MANILA, Philippines (AP) — Authorities resumed searching Friday for victims of a landslide that killed at least 22 people in a remote Philippine gold-mining village where miners work their small-scale claims with pickaxes.
Officials have no good estimate of how many people are missing but say early reports of up to 100 were overblown. Many could have stayed elsewhere for the Christmas holiday, they said, or may have fled their mountainside shanties earlier in the night when the hill started to crumble.
The land fell with a loud whoosh hours before dawn Thursday on a mountain dotted with mine shafts and crude shanties with corrugated metal roofs in Napnapan village in the southern province of Compostela Valley.
"It was like a dump truck unloading gravel and sand," said survivor Darwin Aguinawon, 27. "In only three seconds, our house came rolling down the slope."
It was the area's second deadly landslide in a year — 20 were killed in a neighboring village last April — and prompted the environment secretary to call for curbing permits in the region's small-scale mining industry.

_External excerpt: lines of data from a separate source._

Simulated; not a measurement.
{"step": "Ta((CH3)3CN)(N(CH3)2)3(NH)* + H* → Ta((CH3)3CN)(N(CH3)2)2(NH)* + HN(CH3)2*", "face": "ε-TaN(10-11)", "about": "Part of a network of reactions for the thermal atomic layer deposition of TaN on itself. The slab was cut from the crystal at rev-vdW-DF2's lattice (a = 5.210, c = 2.913 Å), and is 9.2 Å thick, with its lowest 58% of atoms held and N outermost. In rev-vdW-DF2 it had the lowest surface energy of 12 endings with the film's own formula, of 4 low-index faces that aren't polar, each in its smallest cell. In rev-vdW-DF2's tests of this slab with Cl, CO and an adatom, a finer k-mesh than the energies' moved an energy of adsorption by up to 0.02 eV (0.7%), a wider cell (where the site was the same) by 0.006 eV (0.3%), and more held layers by 0.03 eV (1.1%), where the percentages are of those energies' mean size. Vibrations are taken on a rigid slab, so by the reduced mass the stretch of a bond to one of its N, other than H's, can be a quarter or more too low. The film is taken to be this form of the crystal, though it may grow in another, or be amorphous.", "method": "Plane-wave PAW DFT in our DFT code. rev-vdW-DF2 made the structures and vibrations, from starts that learned potentials proposed, and r²SCAN+rVV10, optB88-vdW and RPBE are single points on those structures. optB88-vdW is close kin to rev-vdW-DF2, so their agreement shows little, and RPBE has no dispersion, so it binds large fragments too weakly. A star marks what is adsorbed. Each fragment is alone in its cell on a clean face, where a film that grows is crowded and rough. Energies are electronic, with no zero-point energy unless they say so. The slab is Ta84N84, with its lowest 98 atoms held, in a cell of 1.96 nm² by 27.5 Å, with a dipole correction. Its k-mesh is 2×2 shifted for structures and 2×2 shifted for energies, which are extrapolated from a Gaussian smearing of 0.2 eV. Each energy had a search for lower electronic states. rev-vdW-DF2's also tested for a magnet, and the other methods have spin only where it found one. Reactants and products are each at their lowest found, and apart, from runs that aren't among those timed here. Atoms count as bonded within 1.22 times the sum of their covalent radii plus 0.1 Å, and hollows of different stacking aren't told apart.", "search": "The learned potential PET-MAD began 18 scans and 40 guesses with the bonds half made, and refined the lowest. Another learned potential climbed from 32 copies of the lowest tops. DFT tried 1 of the lowest paths, and a lower one may exist. Moves between sites and conformers are taken to be faster than the step. One calculator jumped between all these structures, which is the likely cause of any warning on its trajectory's energy.", "known_errors": ["Against 15 barriers of small molecules on Ru, Rh, Ir and NiAl, derived from measurements (three are those of functionals that match molecular beams, one of them RPBE), the mean absolute error was 0.41 eV (46% of the mean size) in rev-vdW-DF2, 0.50 (55%) in r²SCAN+rVV10, 0.35 (39%) in optB88-vdW and 0.16 (18%) in RPBE. On average rev-vdW-DF2 put the 7 from the gas 0.56 eV (77%) too low, the 5 splittings on the surface 0.29 eV (31%) too low and the 3 recombinations 0.28 eV (22%) too high. In rev-vdW-DF2, 29 differences between them of over 0.2 eV (0.87 on average) were 58% off, and 86% had the right sign. So rev-vdW-DF2 missed our pass mark (0.2 eV and 25%, with differences under 50% off and 85% right in sign). RPBE met it. Trends between faces are barely tested. No measured case had a halogen, a precursor or a large ligand, or was on Mo or a silicide.", "In all 26 whole reactions that were checked against tabulated enthalpies (of metal halides, carbonyls and RuO₄), all four methods put the way from the gaseous precursor to the film too far uphill, by a mean 1.6 to 1.9 eV a molecule (47% to 57% of the mean size). Their spread doesn't show this error, and how it's shared among the steps is unknown.", "A random 162 steps were searched again on PET-MAD alone, about three times as hard and from another seed. In rev-vdW-DF2 its top was over 0.1 eV lower (about 14% of a typical barrier) in 24, and that much higher in 11. Only 10 of the lower ones were converged saddles that lead to the products, and those were at most 0.5 eV lower.", "As a test of the program alone, VASP made r²SCAN+rVV10 single points on the same structures for 83 steps of smaller fragments without spin. Its barriers differed from our DFT code's by a mean 0.003 eV (0.5% of their mean size), and by at most 0.01."], "outcome": "The top is a saddle that was converged on DFT's forces, with a negative curvature along its mode. DFT relaxations from its two sides gave the structures before and after it.", "top_above_the_reactants_eV": {"rev-vdW-DF2": 2.53, "r²SCAN+rVV10": 2.67, "optB88-vdW": 2.61, "RPBE": 2.5, "range": "0.17 eV, 7% of their mean size (0.14 eV without RPBE)"}, "reaction_energy_eV": {"rev-vdW-DF2": -0.55, "r²SCAN+rVV10": -0.52, "optB88-vdW": -0.54, "RPBE": -1.05, "range": "0.53 eV, 80% of their mean size (0.03 eV without RPBE)", "signs": "agree"}, "rates": {"about": "By transition-state theory, at kT/h over the highest in free energy of the top and the two sides, with no tunnelling, diffusion or count of equivalent paths. Where two fragments meet, a constant is per site, and is to be multiplied by both coverages. The adsorbate's atoms vibrate harmonically on a rigid slab, with imaginary modes and those under 50 cm⁻¹ raised to that, which understates the entropy of what is loosely bound.", "°C": [200, 300, 400], "forward": {"rev-vdW-DF2_zero_point_change_to_the_top_eV": -0.03, "rev-vdW-DF2_prefactor_over_the_top_at_300_°C_per_s": "2.2e+13", "log10_rate_constant_per_s": {"rev-vdW-DF2": [-13.3, -8.6, -5.3], "r²SCAN+rVV10": [-14.8, -9.8, -6.3], "optB88-vdW": [-14.2, -9.3, -5.9], "RPBE": [-13.0, -8.4, -5.1], "range": [1.8, 1.4, 1.2], "range_without_RPBE": [1.5, 1.2, 1.0]}}, "backward": {"rev-vdW-DF2_zero_point_change_to_the_top_eV": -0.17, "rev-vdW-DF2_prefactor_over_the_top_at_300_°C_per_s": "4.6e+11", "log10_rate_constant_per_s": {"rev-vdW-DF2": [-19.3, -13.9, -10.1], "r²SCAN+rVV10": [-20.5, -14.9, -10.9], "optB88-vdW": [-20.1, -14.6, -10.6], "RPBE": [-24.3, -18.0, -13.6], "range": [5.0, 4.1, 3.5], "range_without_RPBE": [1.2, 1.0, 0.8]}}}, "in_rev-vdW-DF2": {"apart": {"Ta((CH3)3CN)(N(CH3)2)3(NH)*": "Ta to 1 N and 2 Ta; N to 1 Ta (×2); N to 2 Ta", "H*": "H to 2 Ta", "Ta((CH3)3CN)(N(CH3)2)2(NH)*": "Ta to 1 N and 2 Ta; H to 1 Ta; N to 1 Ta; N to 2 Ta", "HN(CH3)2*": "N to 1 Ta"}, "along_the_path": {"before": {"eV_against_the_top_on_the_structures_mesh": -0.71, "parting_Ta1–N20_Å": 2.25, "forming_N20–H45_Å": 2.48, "bonded": "Ta to 1 N and 2 Ta; N to 1 Ta (×2); N to 2 Ta; H to 1 N"}, "top": {"eV_against_the_top_on_the_structures_mesh": 0.0, "parting_Ta1–N20_Å": 2.65, "forming_N20–H45_Å": 1.42, "bonded": "Ta to 1 N and 2 Ta; N to 1 Ta (×2); N to 2 Ta; H to 1 N and 1 Ta"}, "after": {"eV_against_the_top_on_the_structures_mesh": -1.01, "parting_Ta1–N20_Å": 3.5, "forming_N20–H45_Å": 1.03, "bonded": "Ta to 1 N and 2 Ta; N to 1 Ta (×2); H to 1 Ta; N to 2 Ta"}}, "at_the_top": {"bonds_to_the_slab_Å": {"Ta1–N(s)": [2.3], "Ta1–Ta(s)": [3.03, 3.34], "N20–Ta(s)": [2.33], "N38–Ta(s)": [2.36], "N43–Ta(s)": [2.11, 2.15], "H45–N(s)": [1.31], "H45–Ta(s)": [2.03]}, "own_bonds_Å": {"C2–C6": 1.54, "C6–C7": 1.54, "C6–C11": 1.54, "Ta1–N15": 1.81, "C6–N15": 1.44, "Ta1–N20": 2.65, "C16–N20": 1.48, "N20–C21": 1.48, "Ta1–N29": 2.03, "C25–N29": 1.46, "N29–C30": 1.46, "Ta1–N38": 2.16, "C34–N38": 1.47, "N38–C39": 1.47, "Ta1–N43": 2.19}, "bader_charge_e": -0.7, "bader_charges_e": {"Ta1": 2.4, "C2": 0.01, "C6": 0.41, "C7": 0.03, "C11": 0.03, "N15": -1.17, "C16": 0.28, "N20": -1.14, "C21": 0.31, "C25": 0.31, "N29": -1.12, "C30": 0.33, "C34": 0.23, "N38": -1.15, "C39": 0.26, "N43": -1.44}, "work_function_eV": {"clean": 4.27, "with_it": 3.6}, "d_band_centre_of_the_bonded_atoms_when_clean_eV": 0.94, "largest_move_of_a_slab_atom_Å": 0.11, "wavenumbers_cm-1": "1354i 35 45 52 63 65 77 83 92 112 114 128 171 184 198 200 205 213 225 227 231 235 249 252 254 258 264 273 282 287 298 316 320 322 335 358 364 372 384 420 470 488 507 524 531 539 564 587 636 785 801 888 889 891 899 926 955 1008 1010 1010 1023 1025 1042 1050 1062 1093 1097 1115 1115 1116 1121 1123 1190 1190 1194 1203 1212 1218 1235 1330 1334 1337 1366 1367 1374 1378 1399 1405 1408 1415 1418 1422 1425 1427 1431 1432 1438 1439 1440 1441 1449 1451 1453 1461 1466 1474 1582 2532 2824 2853 2862 2884 2887 2896 2913 2918 2919 2926 2939 2944 2954 2957 2959 2974 2981 2983 2994 3003 3006 3010 3011 3018 3021 3062 3356", "structure_Å": "Ta1 0.00 0.00 2.09; C2 1.90 -3.09 3.55; H3 1.00 -3.64 3.24; H4 2.49 -3.76 4.19; H5 2.49 -2.84 2.66; C6 1.51 -1.80 4.31; C7 2.80 -1.13 4.82; H8 2.57 -0.16 5.30; H9 3.50 -0.95 3.99; H10 3.30 -1.76 5.56; C11 0.63 -2.16 5.52; H12 -0.31 -2.63 5.20; H13 1.15 -2.87 6.19; H14 0.39 -1.26 6.11; N15 0.80 -0.91 3.43; C16 -3.27 -0.94 2.21; H17 -4.14 -1.63 2.17; H18 -3.09 -0.69 3.27; H19 -3.52 -0.02 1.67; N20 -2.07 -1.58 1.62; C21 -1.79 -2.81 2.40; H22 -0.92 -3.34 1.98; H23 -1.57 -2.55 3.45; H24 -2.64 -3.50 2.35; C25 -2.14 2.21 2.69; H26 -1.87 3.23 3.02; H27 -2.19 2.20 1.59; H28 -3.16 2.01 3.08; N29 -1.18 1.24 3.19; C30 -1.21 1.26 4.65; H31 -1.01 2.28 5.03; H32 -0.46 0.58 5.06; H33 -2.21 0.98 5.03; C34 1.20 2.78 1.83; H35 1.28 2.99 2.92; H36 0.16 3.00 1.53; H37 1.94 3.48 1.32; N38 1.54 1.39 1.51; C39 2.90 1.08 1.98; H40 3.63 1.82 1.59; H41 3.17 0.05 1.70; H42 2.96 1.13 3.08; N43 0.54 -1.53 0.61; H44 0.66 -2.36 1.19; H45 -2.69 -2.10 0.45; Ta(s) 1.18 1.16 -0.81; Ta(s) -1.21 -1.06 -0.47; N(s) -0.69 0.83 0.06; Ta(s) 1.58 -2.04 -1.19; N(s) -3.12 -2.10 -0.79"}}, "notes": ["Whatever has over nine atoms other than H is in a wider cell than the rest. Each energy is taken against its own cell's clean slab."], "doubts": ["Some of these results are doubtful; see the notes after them."], "notes_on_the_results": {"doubts": ["The minimum before the top already lies 1.82 eV above the reactants' states, so a path that avoids it may be much lower."]}, "run_times": ["a search for a fragment's poses with the learned potential PET-MAD (212 atoms): 3,004 s on 16 vCPUs (AMD EPYC).", "a search for a step's saddles with the learned potential PET-MAD (213 atoms): 4,514 s on 16 vCPUs (AMD EPYC).", "rev-vdW-DF2 search for a saddle and its ends in our DFT code, with the learned potential PET-MAD choosing the steps (213 atoms): 3,888 s on 16 vCPUs (AMD EPYC).", "rev-vdW-DF2 relaxation of a slab in our DFT code (168 atoms): 202 s on 16 vCPUs (Intel Xeon).", "a run of our DFT code that needed more memory, 2 runs (168 to 213 atoms): 312 to 784 s each on 16 vCPUs (AMD EPYC, Intel Xeon).", "rev-vdW-DF2 single point on a slab in our DFT code, with a search for lower electronic states, 2 runs (168 to 213 atoms): 890 to 4,866 s each on 32 vCPUs (AMD EPYC, Intel Xeon).", "r²SCAN+rVV10 single point on a slab in our DFT code, with a search for lower electronic states, 2 runs (168 to 213 atoms): 907 to 1,000 s each on 16 vCPUs (Intel Xeon).", "optB88-vdW single point on a slab in our DFT code, with a search for lower electronic states, 2 runs (168 to 213 atoms): 496 to 840 s each on 16 vCPUs (Intel Xeon).", "RPBE single point on a slab in our DFT code, with a search for lower electronic states, 2 runs (168 to 213 atoms): 196 to 431 s each on 16 vCPUs (AMD EPYC, Intel Xeon).", "rev-vdW-DF2 single point on a slab in our DFT code, with a search for lower electronic states (168 atoms): 192 s on 16 vCPUs (AMD EPYC).", "searches for saddles and their ends with a learned potential, and not DFT (213 atoms): 35 s on one shared H100.", "rev-vdW-DF2 force constants of an adsorbate by finite differences in our DFT code, 8 runs (213 atoms): 3,936 to 8,042 s each on 16 vCPUs (AMD EPYC, Intel Xeon)."]}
first step in the second functional, once it is predicted to gain under 4 meV more in the first or 8 meV in the second, and that gain is counted. One that runs out of steps may have up to 50 meV left. The size correction (after Kumagai and Oba) uses a static permittivity of 17.6. Across a direct gap of only 0.35 eV that permittivity may be too large, and so the correction too small. Of the structures in PBEsol, 24 began from random distortions, at charges of +1, 0, −1 and −2. Where PBEsol left other forms near the best there, the lowest few were relaxed in r²SCAN too. That stage found no clearly lower state that is counted.", "Each charge's spin was chosen at a k-point that splits degenerate levels, and in PBEsol unless another came close there, so a higher one may be the true one.", "Only the nearest neighbours are listed, so longer bonds may be left out.", "Every value leaves out spin–orbit coupling, which in r²SCAN narrows the host's gap by 0.09 eV (26%). It is strong in the 5d shell of Au, so any level or spin that involves that shell is less sure.", "The host was relaxed with its symmetry kept. On a coarser k-mesh that both codes took, VASP's gap with the supercell's PAW files differs from our DFT code's in HSE06 by −0.033 eV (−4.3%), and in DD-RSH-CAM by −0.028 eV (−4.0%).", "DD-RSH-CAM's share of exact exchange comes from the electronic permittivity in r²SCAN, and wasn't made self-consistent. Fitted to the screening in the random-phase approximation on r²SCAN's bands, its inverse range is 1.20 Å⁻¹.", "On r²SCAN's lattice Ge's conduction-band bottom lies at Γ in r²SCAN, and in HSE06 the valleys at Γ and L are level to within 0.01 eV. A shallow donor's estimate takes the mass at Γ, which is much lighter, so it is too shallow.", "The search can still miss a lower structure. In 91 settled defects of a random sample, twelve further random starting structures at each charge that they held lowered the least energy at some Fermi level by over 0.1 eV in 11, in r²SCAN's first supercell. The median of those falls was 0.4 eV (17% of the gap), and the largest 1.9 eV. One of them proved to be only scatter in the size correction, and at least one more didn't hold in the larger supercell. Counting unstable charges too, 27 of 424 states fell by over 0.1 eV. This record's values include no such further search.", "To scale any error here, 0.1 eV is 13% of this crystal's gap in HSE06. The tests and other runs of ours that the methods' notes cite mostly used earlier builds of the programs."], "on r²SCAN": ["Aligned by the mean electrostatic potential, HSE06's valence-band top lies 0.14 eV below r²SCAN's, and its conduction-band bottom 0.23 eV above r²SCAN's, whose gap is 0.39 eV with the supercell's settings. Unless it is said below, a deep level stays put while those edges move, so its depth changes by that edge's shift.", "With r²SCAN, VASP also relaxed the states that are stable or nearly so in a larger supercell, of 128 atoms whose images lie 16.1 Å apart, and corrected them likewise. That changed their energies by +0.18 eV at +1, +0.22 eV at 0 and +0.32 eV at −1. In that cell they and the perfect crystal were last relaxed with four k-points in place of one, which by itself changed their energies by up to 0.11 eV. The results include those changes, while the structures and the relaxation that follows a capture are the first cell's. Any other charge takes the change of the nearest one that was repeated. Counting from the valence-band top, the first cell alone gave (+1/0) at 0.06 eV; (0/−1) at 0.25 eV. A still larger cell might move the formation energy by up to as much again, either way.", "At a charge of −1, it has 4 Ge at 2.39 to 2.44 Å, where Ge had 4 Ge at 2.46 Å. At a charge of 0, with one unpaired electron and 51% of the atoms' spin on one Au and three Ge, it has 4 Ge at 2.42 to 2.51 Å, where Ge had 4 Ge at 2.46 Å. At a charge of +1, it has 4 Ge at 2.44 to 2.55 Å, where Ge had 4 Ge at 2.46 Å.", "At a charge of 0 the defect can capture an electron from the conduction-band bottom, which frees 0.40 eV. The atoms then move, by 3.2 amu^½ Å in mass-weighted distance, and give 0.17 eV to phonons, so the emission peaks at 0.23 eV. By the forces that set off that motion, the phonons' mean energy is 22 meV, and so the Huang–Rhys factor is 7.8. That makes the band 0.14 eV wide at half its height in the cold, and 0.23 eV at 300 K. The two states' parabolas cross 0.08 eV up, which is the classical barrier to capture without light. Any error in HSE06's gap passes into these energies. Stiff modes rule the phonons' mean energy, so the Huang–Rhys factor is a lower bound. This isn't the light of a transition within Au's own d or f shells, which wasn't calculated. In our tests of an earlier version of this method in GaN, emission peaks were 0.15 to 0.9 eV too low, or 4 to 26% of its gap. In r²SCAN a larger supercell with four k-points makes the relaxation energy 53% lower. With those four the defect's level is a partly filled band, which can hide a real Jahn–Teller distortion, so that cell's value may itself be too low. Neither cell's value is known to be right. This capture's own is the first cell's, so it and the distance, Huang–Rhys factor, barrier and emission that go with it can't be trusted. The zero-phonon line doesn't depend on it.", "Where Au has a partly filled d or f shell, its levels are less sure, since r²SCAN misplaces such a shell.", "These numbers aren't settled, and are only for information. With the Fermi level at the valence-band top, the formation energy came out at 4.17 eV at a charge of −3.", "At a charge of −2, where it isn't stable, the last carriers may be the band's own, which only so small a cell holds near the defect. The level (+1/0) lies inside r²SCAN's own valence band, and would leave the gap if it moved with that edge to HSE06's. The level (+1/0) lies so near the valence-band top that the charge +1 may not be stable.", "The chemical potentials rest on energies at 0 K in r²SCAN, by our DFT code, of the elements, the host and any competing phases, each relaxed within its symmetry and searched for lower magnetic states in small cells. Those phases were picked from lists of known and predicted crystals by earlier calculations and learned potentials' estimates, so one may have been missed. Unmeasured cells that seem to be only the host with a little of the guest weren't counted."], "on HSE06": ["Our DFT code then relaxed the perfect cell and five of the defect's structures in HSE06, on the same lattice. The perfect cell's atoms hardly moved. The valence-band top is the perfect cell's highest level, moved by HSE06's step from its k-point to the true top, and the gap of 0.8 eV is HSE06's by our DFT code.", "At each structure's end our DFT code searched for a lower electronic state, with the net spin free. The atoms were held in that search, so it can miss a state that is lower only once they have moved. For the states that count it found none more than 0.03 eV lower.", "With r²SCAN, VASP also relaxed the states that are stable or nearly so in a larger supercell, of 128 atoms whose images lie 16.1 Å apart, and corrected them likewise. That changed their energies by +0.18 eV at +1, +0.22 eV at 0 and +0.32 eV at −1. In that cell they and the perfect crystal were last relaxed with four k-points in place of one, which by itself changed their energies by up to 0.11 eV. HSE06 wasn't run in that cell, and its energies at those charges are given the same changes. Any other charge takes the change of the nearest one that was repeated.", "As the Fermi level rises through the gap, the defect's charge goes from +1 to 0, then −1. (+1/0) lies 0.08 eV above the valence-band top and 0.68 eV below the conduction-band bottom. (0/−1) lies 0.32 eV above the valence-band top and 0.43 eV below the conduction-band bottom.", "Counting from the valence-band top, the study from r²SCAN's energies, in the same gap, has (+1/0) at 0.09 eV; (0/−1) at 0.35 eV.", "At a charge of −1, it has 4 Ge at 2.42 to 2.47 Å, where Ge had 4 Ge at 2.46 Å. At a charge of 0, with one unpaired electron and 52% of the atoms' spin on one Au and three Ge, it has 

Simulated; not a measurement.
{"formula": "PdTe", "space_group": "R3m", "property": "surface energy and work function", "of": {"face": "(1 0 -1 1)", "terminations": ["2 Te, with 2 Pd at 1.02 Å beneath it as cut", "Te, with Pd at 0.41 Å beneath it as cut"]}, "method": {"name": "r²SCAN on a slab", "program": "dft", "known_error": "In our r²SCAN tests, work functions were 0.2 eV too low on average and up to 0.7 (37 faces of 16 crystals), and five elements' mean surface energies within 21% of measurement; compounds' are untested."}, "notes": ["The surface stress is rough: in our test on one face of a metal, it went from 0.8 to 1.9 N/m with the mesh and the thickness.", "The cut breaks 15.5 Pd–Te (2.70 to 2.76 Å) bonds per nm², for the two new faces together.", "The slab's two sides differ, so its energy and stress are their means, and any pair of numbers is in the order of the terminations.", "The slab is bare and stoichiometric. A learned potential (PET-OMat) chose its cut and starting positions, from which r²SCAN relaxed it, with its middle held. A reconstruction may have been missed, and no other thickness was tried.", "The values leave out spin–orbit coupling."], "structure": {"cell": {"a": 11.194, "c": 3.769}, "sites": [["Pd", "9b", 0.0848, 0.9152, 0], ["Te", "9b", 0.2202, 0.7798, 0.154]], "relaxed_in": "r²SCAN", "starting_structure": "a calculated one from the Open Quantum Materials Database", "slab": {"atoms": 30, "thickness_A": 17.6, "surface_cell": {"a": 6.58, "b": 6.58, "gamma": 116.4}}}, "values": {"mean_surface_energy_J_per_m2": 0.61, "work_function_eV": [4.9, 4.9], "mean_tensile_surface_stress_averaged_over_directions_N_per_m": 0.3, "outer_atoms_move_out_from_slab_middle_A": [{"Te": -0.04}, {"Te": 0.0}]}, "ground_state": {"method": "r²SCAN", "program": "dft", "energy_above_hull_meV_per_atom": 5, "magnetic_order": "none"}, "run_times": {"this_property": ["The learned potential PET-OMat, first guess at the structure, which DFT may not use (6 atoms): 8 s on 4 vCPUs (Intel Xeon).", "The learned potential PET-OMat, screening and relaxations of candidate slabs, 3 runs (at most 112 atoms): from 55 s (1 face) to 3.5 min (12 faces) on 16 vCPUs, summing to 5.5 min.", "r²SCAN relaxation in a fixed cell, 3 runs (cell with vacuum): from 38 s (18 atoms, 60 k-points, 4 steps) to 77 s (30 atoms, 36 k-points, 5 steps) on 16 vCPUs (AMD EPYC), summing to 3.0 min.", "r²SCAN single point, 3 runs (cell with vacuum): from 53 s (18 atoms, 135 k-points) to 61 s (30 atoms, 75 k-points) on 16 vCPUs (AMD EPYC), summing to 2.8 min.", "r²SCAN single point, 3 runs (6 atoms): from 1.7 min (1,539 k-points) to 2.6 min (1,620 k-points) on 4 vCPUs (AMD EPYC), summing to 6.9 min.", "Together these used 3.5 vCPU-hours.", "These runs were for 3 cuts of its faces together."]}}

Initial reports of about 100 missing were based solely on the number of shanties believed lost, but many residents would have been on Christmas holiday or evacuated hours earlier when the ground started moving, Pantukan town spokesman Arnulfo Lantayan told The Associated Press.
"We are very confident that it will not reach that number," he said.
The municipal disaster office lowered its earlier death toll of 25, as reported by residents and village leaders, to 22, based on the number of bodies recovered, Lantayan said.
It was difficult to determine the number of missing because local authorities have no reliable records of the mostly migrant miners who work in the area with their families, Civil Defense chief Benito Ramos said.
Army photographs show a steep mountainside that looks like it was gouged by a giant shovel. Houses are buried in rubble or lying on their sides while crumpled metal roofs and trees lay nearby.
One tunnel entrance appeared half-covered by rocks and soil. It was not known how many mine shafts have been blocked by debris or whether there were people inside.
A fissure in the mountain discovered last year likely was aggravated by heavy rains and continuous mining in the saturated ground.
Environment and Natural Resources Secretary Ramon Paje said authorities had warned residents and local officials last year that the fissure made the mountain susceptible to a landslide.
He urged local officials to stop handing out small-scale mining permits, now estimated to number about 3,000 all around the watershed.